As we reflect on King’s courage and optimism in the shadow of death, the question is can we make it to the Promised Land. Clearly Dr. King was speaking to the long suffering sons and daughters of Africa in America when he referenced “we as a people,” but given his fervent belief in the promise of the Declaration of Independence and Constitution, there is little doubt that he also believed that one day America as a nation must arrive at the Promised Land. King also knew that for the “promise” to be realized Black people and people of good will in the “beloved community” would have to struggle to achieve its fulfillment. There would be trials and tribulations because there were forces deeply committed to restricting economic and political democracy to an elite “few” to the exclusion of the “many” in this society.
As King peered over into the Promised Land, he saw a nation which embraced his concept of an Economic Bill of Rights modeled after Franklin D. Roosevelt’s “Four Freedoms” where every human being would have a decent standard of living: a land where no-one would lack for a job with a living wage or guaranteed annual income, quality affordable housing, healthcare and education. But, to get to the Promised Land, King was preparing a Poor People’s Campaign to galvanize the “many” to struggle for an Economic Bill of Rights even in the face of the fierce resistance of the “few” at the commanding heights of capital and finance.

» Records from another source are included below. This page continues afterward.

Calculated properties

formula & symmetry & method & result \\
\hline
Th$_2$SbN$_2$ & I4/mmm, No. 139 & r2SCAN & formation energy -1.8 eV atom⁻¹ \\
YBiO$_4$ & P2$_1$/c, No. 14 & r2SCAN & root-mean-square displacement of yttrium atoms along a at 298 K 0.077 Å; Y rms displacement from equilibrium along b, ⟨u_b²⟩^(1/2), at 298 K 0.068 Å; rms thermal displacement of Y atoms parallel to c at 298 K 0.068 Å; root-mean-square displacement of bismuth atoms along a at 298 K 0.060 Å; Bi rms displacement from equilibrium along b, ⟨u_b²⟩^(1/2), at 298 K 0.061 Å; rms thermal displacement of Bi atoms parallel to c at 298 K 0.058 Å \\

Simulation summary

compound & space group & case & expt. & method & remark & result \\
\hline
Ag2 La1 Li1 P2 & P3̄m1 & - & - & MACE-MPA-0 (machine-learned potential) & - & C44 32.61 GPa; Poisson's ratio from the Hill-averaged bulk and shear moduli 0.315; longitudinal sound velocity v_l (polycrystalline) 4.403 km/s; speed of sound (shear waves, polycrystal) 2.290 km/s; Θ_D (elastic) 286.2 K \\
Cl2 I1 Rb1 & R3̄m & - & - & SG4 & - & relative permittivity ε_r (electronic contribution, averaged over directions) 3.318; directionally averaged long-wavelength refractive index 1.821; refractive index difference n_e − n_o 0.471 \\
Mo2 P4 Ta1 Zr1 & Pmm2 & - & - & HSE06 & - & bulk modulus B_0 205 GPa \\
bcc Au & - & - & Au (Fm-3m): volume = 16.96 Å³/atom (diffraction) & PBEsol & - & volume 17.0 A^3/atom \\
Al1 C4 Cu1 N4 & P4̄3m & - & - & TPSS & - & volume 20.2 A^3/atom \\
tetragonal YSi₂ & - & +1.5% uniaxial strain along [100] & - & r2SCAN & - & DOS near E_F (about ±0.2 eV) 0.418 states/eV per atom; ΔE vs. the undeformed cell 1.049 meV atom⁻¹; axial stress under uniaxial loading (tensile positive) 1.024 GPa \\
Ag1 Hf4 Pt1 & P4/mmm & - & - & PBEsol & - & volume 19.4 A^3/atom \\
Ag2 Na2 Se4 Ti1 & C222 & - & - & PBEsol & doubtful & relative permittivity ε_r (electronic contribution, averaged over directions) 6.657; directionally averaged long-wavelength refractive index 2.580 \\
Ni2 Pd1 Sn1 & P4/mmm & - & - & r2SCAN & - & bulk modulus B_0 179 GPa \\
Cl8 Hf1 Th1 & I4̄m2 & +1.5% biaxial strain in the (110) plane & - & PET-OMat-S (machine-learned potential) & - & ΔE vs. the undeformed cell 1.606 meV atom⁻¹; direction-averaged in-plane stress σ_ip (positive for tension) 0.637 GPa \\
Ca1 Pt2 Sn1 V1 & I4̄m2 & - & - & HSE06 & - & bulk modulus B_0 124 GPa \\
Cu1 Ni1 O2 & C2/m & +0.5% biaxial strain in the (001) plane & - & r2SCAN & doubtful & net magnetization 0.25 Bohr magnetons per atom \\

* Cu1 Mg2 O8 Ta2 (C2/c): DFT (r2SCAN) μ_0M_s 0.081 T
* CrPS (P213): DFT (r2SCAN) μ_0M_s 0.71 T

Computed values

Calculations on intermetallic LiGa (Fd-3m, #227) with DFT (r2SCAN) yield a bulk modulus of 51 GPa.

DFT results

Within GGA-PBEsol, Al5C3N (P63mc) is found to have a lowest q = 0 optical phonon frequency ν$_{opt}$ (minus sign if imaginary) of 80.41 cm-1, a direction-averaged optical dielectric constant of 7.266 and a n$_∞$ (orientational average) of 2.696.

To get to the Promised Land, King also warned that the people, those who aspired to create the change must themselves undergo a change, a personal “revolution” that would translate into creating a just and humane society. Hence he proclaimed, “I am convinced that if we are to get on the right side of the world revolution, we as a nation must undergo a radical revolution of values. We must rapidly begin the shift from a ‘thing-oriented’ society to a ‘person-oriented’ society. When machines and computers, profit motives and property rights are considered more important than people, the giant triplets of racism, materialism and militarism are incapable of being conquered.”
The people must create a “moral movement” to get to the Promised Land and that movement cannot countenance a system incompatible with “person-oriented” values. Therefore, those who would get to the Promised Land must challenge and change systems of oppression and exploitation; they must advance a politics of social transformation. As King put it, “True compassion is more than flinging a coin to a beggar; it comes to see that the edifice which produces beggars needs restructuring.”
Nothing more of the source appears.